Walking home after work I have always been noticing “tudos as crianças em na rua brincando”. But not with regular toys that one would buy at Toys R’Us back in the States. Most of the kids I see playing around create games out of bottle caps. They have so much fun flicking the bottle caps mostly every night, that it becomes a huge game. Teams vs. teams of kids showing off their flicking skills. If one kid has a bike, everyone wants a turn to ride it.
There is also a popular toy that almost every kid has a “Bate Bate” toy. Which are basically two plastic balls on two strings that you hold together and move your hand forward or side by side that make this really annoying sound. But at the same time it is really fun, because it’s a toy that tests your speed of hand movement while annoying the whole street at 11 pm at night.

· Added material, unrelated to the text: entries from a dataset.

Task: estimate the ML-DFT-r2SCAN result for HfOs2B2 (1 1 1) (space group P4/mbm).
Answer: WF 4.6 eV

Q: What does ML-r²SCAN+rVV10 give for MoSi2N4 (0001) (space group P6_3/mmc)?
A: The surface energy is 0.2 J m⁻².

Q: What does ML-HSE06 + spin-orbit coupling give for ZnS0.9375Te0.0625/ZnS0.5625Se0.4375 on ZnS(110) (remark: this method failed a lab check)?
A: The valence band offset Ev(first layer) − Ev(second layer) is -0.1 eV.

Task: estimate the ML-DFT-r2SCAN result for the (041) surface of Zr3SbN (space group Cmcm).
Answer: surface energy 1.5 J m⁻²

# Estimates from a network trained on simulations for possibly hypothetical materials (not first-principles results)

ML-r²SCAN run on Pd6La2Ge (R-3m) finished: predicted VBM–CBM gap = 0.00 eV
ML-HSE06 with spin-orbit coupling where it matters, over all directions run on Al2Hg3Se6 (R3) finished: me* = 0.148 m_e
ML-r2SCAN and r2SCAN+rVV10 run on Ba2Sb2O2Se3 (C2/m) finished: ε(0) = 60.8
ML-r²SCAN run on Ta2Ca4O9 (P-3c1), V_O^0, O-rich finished: formation energy E_f = 6.61 eV
ML-r2SCAN+U run on Ni8Co4TlNa2KO24 (P1) finished: bulk modulus B0 = 75 GPa
ML-r²SCAN run on V2ZrBaO8 (P-3m1) finished: hole mass = 2.48 m_e
ML-r2SCAN+rVV10 with HSE06 band edges run on P4/nmm PrOBr (001) grown on P-4m2 Si3Ge (112) [diamond structure (110)], coincidence cell 4 (remark: 4f levels left out) finished: valence-band edge of the film above that of the substrate = -2.57 eV
ML-r²SCAN run on CoNiSc2C2 (P4/nmm) finished: bulk modulus B0 = 163 GPa
ML-r²SCAN run on GaPdYSr (F-43m) finished: plasma frequency ωp = 4.65 eV
ML-r2SCAN+U run on CrNa2O4 (Cmcm), (110) surface plane finished: ionization potential (IP) = 6.81 eV
ML-r²SCAN run on NbCd deposited on a-ZrO2 (remark: a learned potential made the glass; this method failed a lab check) finished: effective metal work function = 3.85 eV
ML-HSE run on Ca2In2O5 (Ima2), (010) surface, from the bulk band edges finished: ionization potential (IP) = 6.54 eV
# A fitted model's guesses for materials that may not exist (not first-principles results)

We ran ML-RPBE on Fe₆Ga₆Hf(010) (space group Immm) and found that its DFT-RPBE adsorption energy E_ads of C is 1.86 eV.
According to ML-r2SCAN+rVV10, La(001) on HfSi(210) (FeB type) (remark: this method failed a lab check) has a work of separation of 2.3 J/m².
According to ML-DFT-r2SCAN, a Zn3TeO2(33-1) slab (Cc) has a surface energy of 0.5 J/m².
According to ML-r2SCAN+rVV10 with HSE06 band edges, La2Zr2O7(110) (Fd-3m) covered by AlInN2(010) (Pmc2_1) [wurtzite (10-10)] has a valence offset (film less substrate) of 1.4 eV.
According to ML-r2SCAN+rVV10 with HSE06 band edges, CaF2(110) (Fm-3m) covered by GaTe(20-1) (C2/m) has a valence offset (film less substrate) of 4.0 eV.
At the ML-PBEsol+SOC level, ScPd9Sb2 (P4/mmm) shows a phonon-limited resistivity at 300 K of 39 μΩ cm.
At the ML-DFT-r2SCAN level, YMg4Si3 (P1) shows a bulk modulus of 65 GPa.
According to ML-r2SCAN+rVV10, amorphous Zr59Mg29Ga12 oxide (remark: a learned potential made the glass) has a formation energy of -3.3 eV/atom.
According to ML-r2SCAN and r2SCAN+rVV10, Zn(NH3)2Se4 (P2_1) has a static dielectric constant of 8.
At the ML-RPBE level, a ScIrGa4(130) slab (Cmcm) shows an adsorption energy of OH by RPBE of -1.0 eV.
At the ML-r2SCAN+rVV10 with HSE06 band edges level, Ru(0001) on Ti-terminated PbTiO3(100) (tetragonal perovskite type) shows an electron barrier of 0.8 eV.
According to ML-DFT-r2SCAN, a MoPt4Si3(101) slab (I4/mcm) has a work function of 5.0 eV.
According to ML-r2SCAN with HSE06's shift, amorphous aluminum magnesium silicon oxide (Mg/(Al+Mg+Si) = 0.35, Si/(Al+Mg+Si) = 0.07) (remark: a learned potential made the glass; this method failed a lab check) has a predicted Tauc gap of 5.2 eV.
According to ML-r2SCAN+rVV10, ordered AlSb0.5P0.5 (Pna2_1) has a shear modulus of 39 GPa.
At the ML-DFT-r2SCAN level, HgBe3O4 (P2_1) shows a mean linear thermal expansion at 300 K of 7 ppm/K.
According to ML-r2SCAN+rVV10 with HSE06 band edges, monolayer GaTe on HfTe2 (remark: this method failed a lab check) has an electron barrier of 1.3 eV.
At the ML-r2SCAN+rVV10 level, Cd2SbAs2I (C2/c) shows a hole mass of 0.6 m_e.
According to ML-DFT-r2SCAN, Ba4Sb2O9 (Pm) has an electronic permittivity of 3.6.
According to ML-DFT-r2SCAN, Ba2PaGaO6 (P42/nmc) has a predicted band gap of 3.4 eV.
According to ML-DFT-r2SCAN, the (100) surface of Mg3NiBe4 (Im-3m) has a surface energy of 1.0 J/m².
According to ML-DFT-r2SCAN, Na2B12F12 (P2_1/c) has an electronic permittivity of 2.3.
According to ML-r2SCAN+rVV10 with HSE06 band edges, In(101) on SrMoO4(001) (scheelite structure) has an electron barrier of 0.8 eV.
At the ML-DFT-r2SCAN level, a Pd4AuAs(131) slab (C2/m) shows a surface energy of 1.1 J/m².
At the ML-r2SCAN+rVV10 level, Rb2GdYS4 (P-3m1) shows a predicted band gap of 2.7 eV.
At the ML-r2SCAN+rVV10 level, Pnma BeAl2O4(100) on F-43m GaAs(110) (remark: this method failed a lab check) shows a work of separation of 1.1 J/m².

At the school I work at, the kids re-use Barbie’s with no heads, a ball made out of a sock and newspaper, and natural resources they find outside. It honestly fills my heart with joy to see these children smiling and laughing. The thing that I always question, is if they even know they are poor? They are always so happy because they come to school and play with their friends that the reality of their life does not really come into mind until they are older and understand society.
It does not matter if they don’t understand why they have to reuse the toys from the previous year and the previous year before that. Many people think that because one is poor they mustn’t be happy. But I have learned that you do not need all the nice things of the world to be happy. All you need is love, faith, and happiness. The poorest of the poor choose to be happy because it is a priceless option that anyone can have for a lifetime. Anyone can choose that, but there are different “happiness” paths that one can take.